##### Reading text

So many of us have had this experience... when I read this passage today, I felt literally dizzy with exoneration and relief.

Dr. Stout begins from the premise that sociopaths are devoid of conscience, but builds on this to demonstrate that, being devoid of conscience, they are also utterly devoid of emotion, and especially impoverished in that they are utterly incapable of love. Their lives are boring, lacking any emotional texture or richness, and as a result they often resort to drugs or extreme risktaking behavior to fill the void. Thus, although their lack of scruples may lead to some degree of material success, they do not 'live well' and they tend not to die well... their old age is usually horrible beyond belief.

She describes several common subtypes of noncriminal psychopath, but most importantly, she describes the 'tell' - the set of behaviors that are a highly reliable indicator that someone is psychopathic. This 'tell' is something that many people have difficulty in perceiving clearly, tend to be 'sucked in' by. It is, in fact, something that many of us have been trained to comply with by abusers in our families of origin, or elsewhere: PITY for our abusers.

"Pity ... should be reserved for innocent people who are in genuine pain or who have fallen on misfortune. If, instead, you find yourself often pitying someone who consistently hurts you or other people, and who actively campaigns for your sympathy, the chances are close to 100 percent that you are dealing with a sociopath."

That's it, in a nutshell. Beware the person who wounds and betrays you, and then portrays themselves as the greater victim, and expects you to comfort THEM for having harmed YOU. They are inviting you to join forces with them against yourself, and laughing all the way.

##########

▶ _Task details_:
Use the passage about Dr. Stout and sociopaths to answer these short questions.
(a) According to the passage, what do sociopaths often resort to in order to fill the void?
(b) Which feeling toward our abusers is named as the one many of us have been trained to comply with?
(c) In the quoted words that begin "Pity ...", how close are the chances said to be that you are dealing with a sociopath?

##### Information given

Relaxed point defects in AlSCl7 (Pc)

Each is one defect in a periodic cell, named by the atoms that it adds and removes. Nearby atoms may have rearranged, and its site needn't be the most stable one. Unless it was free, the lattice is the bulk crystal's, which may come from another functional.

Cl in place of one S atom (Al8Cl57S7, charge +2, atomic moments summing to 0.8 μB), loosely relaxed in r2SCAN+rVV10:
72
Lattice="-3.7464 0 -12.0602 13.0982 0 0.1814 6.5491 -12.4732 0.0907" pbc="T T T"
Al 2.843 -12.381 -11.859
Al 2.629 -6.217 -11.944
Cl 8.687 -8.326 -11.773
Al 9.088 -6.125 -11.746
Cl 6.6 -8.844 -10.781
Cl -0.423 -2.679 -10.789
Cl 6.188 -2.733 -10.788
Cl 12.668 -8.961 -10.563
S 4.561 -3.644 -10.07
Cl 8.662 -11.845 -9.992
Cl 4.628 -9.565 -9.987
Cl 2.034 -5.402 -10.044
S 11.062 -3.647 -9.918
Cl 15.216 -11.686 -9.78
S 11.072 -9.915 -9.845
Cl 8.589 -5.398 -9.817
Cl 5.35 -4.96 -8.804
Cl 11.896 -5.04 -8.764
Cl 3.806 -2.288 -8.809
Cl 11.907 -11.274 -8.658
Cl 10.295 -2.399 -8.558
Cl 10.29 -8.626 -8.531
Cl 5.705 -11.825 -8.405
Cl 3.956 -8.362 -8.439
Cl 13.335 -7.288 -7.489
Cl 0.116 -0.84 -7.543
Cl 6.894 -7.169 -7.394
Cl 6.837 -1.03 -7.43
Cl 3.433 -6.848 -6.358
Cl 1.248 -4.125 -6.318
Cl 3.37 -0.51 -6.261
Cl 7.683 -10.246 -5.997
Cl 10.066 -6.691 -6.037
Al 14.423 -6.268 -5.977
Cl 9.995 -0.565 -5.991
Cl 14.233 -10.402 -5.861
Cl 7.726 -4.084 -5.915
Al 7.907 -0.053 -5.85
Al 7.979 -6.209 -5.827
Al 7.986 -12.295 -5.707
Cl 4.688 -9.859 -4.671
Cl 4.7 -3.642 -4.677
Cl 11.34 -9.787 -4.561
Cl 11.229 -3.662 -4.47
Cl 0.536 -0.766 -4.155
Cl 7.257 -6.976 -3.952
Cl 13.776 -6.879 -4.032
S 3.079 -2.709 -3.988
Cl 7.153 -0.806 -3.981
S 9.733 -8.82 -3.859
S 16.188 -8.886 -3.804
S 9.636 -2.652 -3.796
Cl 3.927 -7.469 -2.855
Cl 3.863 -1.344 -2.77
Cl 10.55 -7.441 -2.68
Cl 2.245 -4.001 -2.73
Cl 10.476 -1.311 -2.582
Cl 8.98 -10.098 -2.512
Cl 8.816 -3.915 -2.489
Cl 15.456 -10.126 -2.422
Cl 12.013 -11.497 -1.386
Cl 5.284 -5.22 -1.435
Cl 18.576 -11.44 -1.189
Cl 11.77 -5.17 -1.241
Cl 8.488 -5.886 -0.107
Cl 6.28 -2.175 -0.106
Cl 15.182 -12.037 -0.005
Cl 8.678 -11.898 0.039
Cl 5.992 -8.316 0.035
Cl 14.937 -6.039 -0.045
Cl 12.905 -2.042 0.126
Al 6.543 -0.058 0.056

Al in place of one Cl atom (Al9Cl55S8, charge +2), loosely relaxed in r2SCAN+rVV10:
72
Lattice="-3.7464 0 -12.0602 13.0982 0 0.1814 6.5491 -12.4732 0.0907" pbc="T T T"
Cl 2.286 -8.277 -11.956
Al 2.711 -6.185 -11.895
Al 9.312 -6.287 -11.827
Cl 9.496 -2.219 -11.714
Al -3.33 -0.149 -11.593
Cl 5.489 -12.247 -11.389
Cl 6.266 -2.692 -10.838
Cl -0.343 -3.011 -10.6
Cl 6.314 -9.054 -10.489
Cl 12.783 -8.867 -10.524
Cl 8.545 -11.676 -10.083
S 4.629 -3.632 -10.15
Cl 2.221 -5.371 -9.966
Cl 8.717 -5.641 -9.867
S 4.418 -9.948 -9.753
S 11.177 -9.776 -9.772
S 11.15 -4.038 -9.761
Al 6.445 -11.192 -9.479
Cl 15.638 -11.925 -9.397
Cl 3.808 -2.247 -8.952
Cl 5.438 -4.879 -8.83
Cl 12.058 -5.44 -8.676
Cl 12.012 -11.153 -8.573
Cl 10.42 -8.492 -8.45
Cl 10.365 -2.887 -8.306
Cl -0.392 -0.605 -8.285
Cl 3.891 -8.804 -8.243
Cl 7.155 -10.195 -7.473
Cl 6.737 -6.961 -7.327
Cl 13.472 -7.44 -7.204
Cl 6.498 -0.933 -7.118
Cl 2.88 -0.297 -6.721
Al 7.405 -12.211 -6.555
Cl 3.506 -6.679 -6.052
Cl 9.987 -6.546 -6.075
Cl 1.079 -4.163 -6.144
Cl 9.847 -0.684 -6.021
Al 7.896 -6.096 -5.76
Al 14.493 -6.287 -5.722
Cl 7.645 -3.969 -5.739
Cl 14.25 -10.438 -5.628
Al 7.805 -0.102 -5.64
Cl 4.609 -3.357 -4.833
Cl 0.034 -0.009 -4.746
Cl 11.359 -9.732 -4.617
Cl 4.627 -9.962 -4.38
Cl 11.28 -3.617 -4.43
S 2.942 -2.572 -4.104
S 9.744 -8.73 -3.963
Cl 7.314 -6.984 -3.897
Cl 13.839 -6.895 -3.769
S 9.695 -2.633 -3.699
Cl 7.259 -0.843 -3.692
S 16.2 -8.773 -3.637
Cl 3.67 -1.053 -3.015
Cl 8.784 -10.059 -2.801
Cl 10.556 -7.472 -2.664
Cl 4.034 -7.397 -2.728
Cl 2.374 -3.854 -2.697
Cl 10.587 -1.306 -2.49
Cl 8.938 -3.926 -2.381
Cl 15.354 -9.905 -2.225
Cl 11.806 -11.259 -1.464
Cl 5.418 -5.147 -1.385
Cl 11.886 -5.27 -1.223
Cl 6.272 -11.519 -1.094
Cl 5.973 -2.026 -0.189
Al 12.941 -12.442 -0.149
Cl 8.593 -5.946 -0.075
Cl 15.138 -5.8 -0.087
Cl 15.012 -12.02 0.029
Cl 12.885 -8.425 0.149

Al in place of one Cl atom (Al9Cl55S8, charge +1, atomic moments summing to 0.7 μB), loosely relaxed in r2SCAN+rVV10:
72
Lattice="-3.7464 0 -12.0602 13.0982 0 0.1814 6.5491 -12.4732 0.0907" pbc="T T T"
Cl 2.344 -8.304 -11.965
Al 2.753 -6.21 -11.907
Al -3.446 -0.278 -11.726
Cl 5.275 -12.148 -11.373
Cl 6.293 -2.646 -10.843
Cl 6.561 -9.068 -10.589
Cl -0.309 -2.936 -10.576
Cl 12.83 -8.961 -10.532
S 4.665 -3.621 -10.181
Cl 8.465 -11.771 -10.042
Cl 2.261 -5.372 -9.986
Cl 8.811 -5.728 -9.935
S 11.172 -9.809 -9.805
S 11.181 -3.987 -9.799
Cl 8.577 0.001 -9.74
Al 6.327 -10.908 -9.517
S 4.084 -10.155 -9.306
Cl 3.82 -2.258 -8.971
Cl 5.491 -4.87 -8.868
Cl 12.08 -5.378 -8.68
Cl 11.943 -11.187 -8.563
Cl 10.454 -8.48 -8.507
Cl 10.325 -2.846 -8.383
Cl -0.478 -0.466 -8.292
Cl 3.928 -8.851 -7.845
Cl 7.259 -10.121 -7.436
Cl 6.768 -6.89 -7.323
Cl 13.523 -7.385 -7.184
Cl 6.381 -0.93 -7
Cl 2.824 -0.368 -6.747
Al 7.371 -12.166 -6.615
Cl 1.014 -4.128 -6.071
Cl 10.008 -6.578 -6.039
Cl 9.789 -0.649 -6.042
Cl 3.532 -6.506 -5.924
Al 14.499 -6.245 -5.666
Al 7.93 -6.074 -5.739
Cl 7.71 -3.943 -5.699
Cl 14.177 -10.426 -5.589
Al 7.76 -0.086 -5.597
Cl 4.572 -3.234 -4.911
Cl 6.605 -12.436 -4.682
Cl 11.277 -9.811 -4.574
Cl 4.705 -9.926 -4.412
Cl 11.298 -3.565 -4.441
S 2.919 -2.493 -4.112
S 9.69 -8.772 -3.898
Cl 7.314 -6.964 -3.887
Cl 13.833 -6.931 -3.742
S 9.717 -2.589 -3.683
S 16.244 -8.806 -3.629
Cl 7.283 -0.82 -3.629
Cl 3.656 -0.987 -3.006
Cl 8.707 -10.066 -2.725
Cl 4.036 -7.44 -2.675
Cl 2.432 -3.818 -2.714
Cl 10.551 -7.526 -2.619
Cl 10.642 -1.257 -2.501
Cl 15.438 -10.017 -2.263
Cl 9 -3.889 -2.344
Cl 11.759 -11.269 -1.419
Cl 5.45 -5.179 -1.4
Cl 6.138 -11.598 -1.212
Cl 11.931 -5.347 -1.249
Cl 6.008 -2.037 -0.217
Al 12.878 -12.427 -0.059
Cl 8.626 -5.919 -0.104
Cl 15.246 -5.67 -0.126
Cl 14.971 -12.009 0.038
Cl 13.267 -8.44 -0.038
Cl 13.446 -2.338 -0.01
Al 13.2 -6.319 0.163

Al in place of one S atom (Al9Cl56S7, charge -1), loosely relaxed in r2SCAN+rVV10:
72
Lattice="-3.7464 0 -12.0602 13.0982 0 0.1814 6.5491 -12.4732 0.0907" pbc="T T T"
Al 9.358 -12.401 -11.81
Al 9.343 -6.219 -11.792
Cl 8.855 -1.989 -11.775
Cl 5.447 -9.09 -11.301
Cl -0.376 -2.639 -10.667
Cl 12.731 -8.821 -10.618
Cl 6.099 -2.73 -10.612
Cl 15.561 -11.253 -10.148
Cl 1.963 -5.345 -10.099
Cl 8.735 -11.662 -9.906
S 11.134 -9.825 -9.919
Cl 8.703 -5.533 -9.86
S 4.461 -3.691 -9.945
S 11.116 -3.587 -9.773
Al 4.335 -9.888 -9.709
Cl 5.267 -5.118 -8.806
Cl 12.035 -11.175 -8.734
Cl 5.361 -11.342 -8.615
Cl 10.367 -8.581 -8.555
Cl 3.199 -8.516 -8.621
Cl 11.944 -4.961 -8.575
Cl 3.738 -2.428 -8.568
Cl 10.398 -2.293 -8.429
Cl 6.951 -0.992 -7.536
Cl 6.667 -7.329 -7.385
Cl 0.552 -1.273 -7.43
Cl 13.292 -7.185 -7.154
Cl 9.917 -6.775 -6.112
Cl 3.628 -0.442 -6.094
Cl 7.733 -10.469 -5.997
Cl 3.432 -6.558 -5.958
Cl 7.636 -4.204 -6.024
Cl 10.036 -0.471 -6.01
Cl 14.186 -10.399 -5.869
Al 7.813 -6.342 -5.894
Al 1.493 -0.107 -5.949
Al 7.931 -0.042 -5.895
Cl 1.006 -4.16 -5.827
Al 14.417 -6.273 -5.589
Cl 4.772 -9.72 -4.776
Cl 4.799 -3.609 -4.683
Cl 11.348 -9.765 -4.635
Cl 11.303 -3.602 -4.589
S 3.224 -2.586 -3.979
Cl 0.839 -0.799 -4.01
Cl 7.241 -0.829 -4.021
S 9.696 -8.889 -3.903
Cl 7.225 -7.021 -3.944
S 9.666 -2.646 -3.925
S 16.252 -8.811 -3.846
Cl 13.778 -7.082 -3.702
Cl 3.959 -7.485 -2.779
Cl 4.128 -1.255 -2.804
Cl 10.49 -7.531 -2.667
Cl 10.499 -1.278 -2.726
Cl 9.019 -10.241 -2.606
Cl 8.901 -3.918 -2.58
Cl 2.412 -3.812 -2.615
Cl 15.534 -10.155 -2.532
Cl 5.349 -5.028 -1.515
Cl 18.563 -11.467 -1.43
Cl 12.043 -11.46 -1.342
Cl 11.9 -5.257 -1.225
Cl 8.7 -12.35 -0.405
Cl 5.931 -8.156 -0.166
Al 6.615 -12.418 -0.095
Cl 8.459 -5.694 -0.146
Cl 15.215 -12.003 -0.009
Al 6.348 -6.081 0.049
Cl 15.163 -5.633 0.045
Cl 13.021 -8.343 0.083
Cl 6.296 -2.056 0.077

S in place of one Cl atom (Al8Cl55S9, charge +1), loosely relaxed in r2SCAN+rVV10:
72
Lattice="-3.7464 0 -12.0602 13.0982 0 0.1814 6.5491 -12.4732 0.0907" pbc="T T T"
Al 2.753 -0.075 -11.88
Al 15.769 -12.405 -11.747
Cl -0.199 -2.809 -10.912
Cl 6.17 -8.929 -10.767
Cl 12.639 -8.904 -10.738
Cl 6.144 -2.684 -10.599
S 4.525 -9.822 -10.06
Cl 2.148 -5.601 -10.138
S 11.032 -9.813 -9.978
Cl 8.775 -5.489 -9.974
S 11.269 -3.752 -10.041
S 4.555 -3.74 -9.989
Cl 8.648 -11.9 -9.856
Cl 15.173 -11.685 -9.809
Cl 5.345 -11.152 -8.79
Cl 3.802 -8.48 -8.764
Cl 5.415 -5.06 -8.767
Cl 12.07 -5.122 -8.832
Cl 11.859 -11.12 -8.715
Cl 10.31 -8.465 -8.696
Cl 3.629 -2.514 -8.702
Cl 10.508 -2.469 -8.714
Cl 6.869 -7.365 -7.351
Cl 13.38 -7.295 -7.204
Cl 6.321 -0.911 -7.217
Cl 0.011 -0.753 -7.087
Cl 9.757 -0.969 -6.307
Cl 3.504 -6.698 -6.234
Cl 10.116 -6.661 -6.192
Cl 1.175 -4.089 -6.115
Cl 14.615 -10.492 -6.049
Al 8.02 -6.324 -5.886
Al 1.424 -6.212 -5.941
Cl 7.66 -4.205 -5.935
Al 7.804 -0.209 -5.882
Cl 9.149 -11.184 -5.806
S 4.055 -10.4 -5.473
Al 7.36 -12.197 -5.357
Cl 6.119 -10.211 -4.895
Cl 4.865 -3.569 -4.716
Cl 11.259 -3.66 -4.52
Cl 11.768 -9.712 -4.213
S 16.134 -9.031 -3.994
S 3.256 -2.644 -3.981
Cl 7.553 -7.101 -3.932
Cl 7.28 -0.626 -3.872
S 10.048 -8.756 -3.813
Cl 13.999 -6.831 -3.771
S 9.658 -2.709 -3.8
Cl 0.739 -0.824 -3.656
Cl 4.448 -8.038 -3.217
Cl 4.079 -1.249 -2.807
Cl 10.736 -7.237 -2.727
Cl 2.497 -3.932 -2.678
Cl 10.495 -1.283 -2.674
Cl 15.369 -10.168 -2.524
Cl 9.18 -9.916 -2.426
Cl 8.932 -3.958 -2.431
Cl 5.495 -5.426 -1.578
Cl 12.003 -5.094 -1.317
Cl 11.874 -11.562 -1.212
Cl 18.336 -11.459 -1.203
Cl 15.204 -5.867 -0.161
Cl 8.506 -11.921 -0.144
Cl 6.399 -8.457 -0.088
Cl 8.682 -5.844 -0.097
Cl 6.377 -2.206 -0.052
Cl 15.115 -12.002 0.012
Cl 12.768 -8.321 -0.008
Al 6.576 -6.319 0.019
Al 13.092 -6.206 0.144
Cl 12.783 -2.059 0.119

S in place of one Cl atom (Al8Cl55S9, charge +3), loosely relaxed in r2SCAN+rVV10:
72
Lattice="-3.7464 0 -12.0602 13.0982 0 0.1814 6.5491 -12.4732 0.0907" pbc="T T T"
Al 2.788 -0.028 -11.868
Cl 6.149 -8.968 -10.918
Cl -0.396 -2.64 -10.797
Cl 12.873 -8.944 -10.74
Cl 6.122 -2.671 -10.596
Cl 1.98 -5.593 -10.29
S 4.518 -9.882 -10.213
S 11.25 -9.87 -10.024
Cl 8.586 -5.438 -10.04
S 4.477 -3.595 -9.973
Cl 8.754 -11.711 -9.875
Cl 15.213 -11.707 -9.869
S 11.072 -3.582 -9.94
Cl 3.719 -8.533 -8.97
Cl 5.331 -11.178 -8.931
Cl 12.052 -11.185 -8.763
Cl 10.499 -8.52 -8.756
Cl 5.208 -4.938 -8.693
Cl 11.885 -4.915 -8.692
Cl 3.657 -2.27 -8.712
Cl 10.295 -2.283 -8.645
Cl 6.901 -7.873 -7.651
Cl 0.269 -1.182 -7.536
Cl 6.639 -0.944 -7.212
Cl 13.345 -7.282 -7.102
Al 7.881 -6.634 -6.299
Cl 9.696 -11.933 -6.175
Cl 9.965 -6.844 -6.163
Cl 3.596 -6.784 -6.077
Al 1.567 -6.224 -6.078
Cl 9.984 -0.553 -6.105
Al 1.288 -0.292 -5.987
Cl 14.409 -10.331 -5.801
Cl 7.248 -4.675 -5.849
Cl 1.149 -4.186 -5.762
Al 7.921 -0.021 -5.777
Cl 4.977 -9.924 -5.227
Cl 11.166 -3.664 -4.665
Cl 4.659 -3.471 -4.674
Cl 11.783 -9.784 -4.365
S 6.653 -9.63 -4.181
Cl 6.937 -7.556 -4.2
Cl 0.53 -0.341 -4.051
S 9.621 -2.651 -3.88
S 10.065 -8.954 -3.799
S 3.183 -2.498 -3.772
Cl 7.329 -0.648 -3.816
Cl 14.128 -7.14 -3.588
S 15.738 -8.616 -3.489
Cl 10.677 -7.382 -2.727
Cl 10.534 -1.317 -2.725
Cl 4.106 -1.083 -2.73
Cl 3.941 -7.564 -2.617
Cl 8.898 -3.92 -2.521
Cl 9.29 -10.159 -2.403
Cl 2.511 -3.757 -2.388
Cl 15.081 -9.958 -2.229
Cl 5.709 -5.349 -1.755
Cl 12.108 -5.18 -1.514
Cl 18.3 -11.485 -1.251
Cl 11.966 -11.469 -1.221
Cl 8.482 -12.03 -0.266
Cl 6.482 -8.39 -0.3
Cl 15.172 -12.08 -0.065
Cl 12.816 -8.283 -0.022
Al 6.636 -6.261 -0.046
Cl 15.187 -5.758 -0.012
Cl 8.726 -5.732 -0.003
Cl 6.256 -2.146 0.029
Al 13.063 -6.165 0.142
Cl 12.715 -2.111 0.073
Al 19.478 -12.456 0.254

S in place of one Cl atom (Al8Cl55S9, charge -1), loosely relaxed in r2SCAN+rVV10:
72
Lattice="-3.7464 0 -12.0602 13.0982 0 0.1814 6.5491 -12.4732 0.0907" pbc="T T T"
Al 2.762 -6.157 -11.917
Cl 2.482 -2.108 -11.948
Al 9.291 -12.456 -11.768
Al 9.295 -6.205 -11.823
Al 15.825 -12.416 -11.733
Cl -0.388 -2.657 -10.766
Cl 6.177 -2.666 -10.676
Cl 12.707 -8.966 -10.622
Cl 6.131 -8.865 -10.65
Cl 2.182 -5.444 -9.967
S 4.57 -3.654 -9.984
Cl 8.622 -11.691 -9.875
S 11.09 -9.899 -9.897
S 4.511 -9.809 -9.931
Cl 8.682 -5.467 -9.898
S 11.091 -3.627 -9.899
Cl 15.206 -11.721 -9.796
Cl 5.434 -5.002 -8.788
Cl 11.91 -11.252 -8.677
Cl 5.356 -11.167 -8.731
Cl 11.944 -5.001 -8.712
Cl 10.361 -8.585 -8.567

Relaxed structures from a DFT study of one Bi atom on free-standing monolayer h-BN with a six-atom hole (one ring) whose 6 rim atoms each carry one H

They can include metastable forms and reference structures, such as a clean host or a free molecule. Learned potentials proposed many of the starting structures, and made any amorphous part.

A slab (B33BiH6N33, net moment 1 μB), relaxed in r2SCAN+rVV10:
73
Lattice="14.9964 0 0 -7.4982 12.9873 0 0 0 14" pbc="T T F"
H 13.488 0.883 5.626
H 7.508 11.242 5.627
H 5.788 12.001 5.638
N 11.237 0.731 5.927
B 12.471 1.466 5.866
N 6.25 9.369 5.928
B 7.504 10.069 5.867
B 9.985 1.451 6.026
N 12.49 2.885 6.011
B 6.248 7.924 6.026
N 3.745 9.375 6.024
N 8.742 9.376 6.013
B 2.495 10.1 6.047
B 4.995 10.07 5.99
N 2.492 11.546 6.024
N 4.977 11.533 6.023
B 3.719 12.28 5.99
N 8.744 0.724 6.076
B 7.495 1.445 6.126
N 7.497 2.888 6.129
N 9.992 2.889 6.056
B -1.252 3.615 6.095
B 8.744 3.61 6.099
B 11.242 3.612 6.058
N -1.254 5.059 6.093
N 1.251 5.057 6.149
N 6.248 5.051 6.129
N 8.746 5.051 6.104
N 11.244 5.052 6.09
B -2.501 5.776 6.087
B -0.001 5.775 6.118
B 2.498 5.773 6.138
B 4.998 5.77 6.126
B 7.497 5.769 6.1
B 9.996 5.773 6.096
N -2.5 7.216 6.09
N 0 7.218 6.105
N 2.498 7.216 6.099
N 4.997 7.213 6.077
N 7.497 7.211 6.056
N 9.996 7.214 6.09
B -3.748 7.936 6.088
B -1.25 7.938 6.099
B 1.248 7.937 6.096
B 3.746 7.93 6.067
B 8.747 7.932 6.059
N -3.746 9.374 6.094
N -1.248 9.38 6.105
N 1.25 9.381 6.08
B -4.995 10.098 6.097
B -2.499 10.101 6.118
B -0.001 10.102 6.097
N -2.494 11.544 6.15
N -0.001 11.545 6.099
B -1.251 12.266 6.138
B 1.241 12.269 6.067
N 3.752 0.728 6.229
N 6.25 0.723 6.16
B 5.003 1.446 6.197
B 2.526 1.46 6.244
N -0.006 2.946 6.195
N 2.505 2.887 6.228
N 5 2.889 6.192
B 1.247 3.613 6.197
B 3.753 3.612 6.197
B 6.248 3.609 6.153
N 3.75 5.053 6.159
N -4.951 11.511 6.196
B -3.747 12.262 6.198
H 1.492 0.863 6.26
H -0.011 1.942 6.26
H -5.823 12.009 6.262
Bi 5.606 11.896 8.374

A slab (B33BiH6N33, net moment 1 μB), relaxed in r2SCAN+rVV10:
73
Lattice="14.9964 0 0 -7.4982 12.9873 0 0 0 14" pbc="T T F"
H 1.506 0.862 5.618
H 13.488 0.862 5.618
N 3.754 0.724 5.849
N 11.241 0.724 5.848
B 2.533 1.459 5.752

##########

▶ _Task result_:
(a) Drugs or extreme risktaking behavior.
(b) Pity.
(c) Close to 100 percent.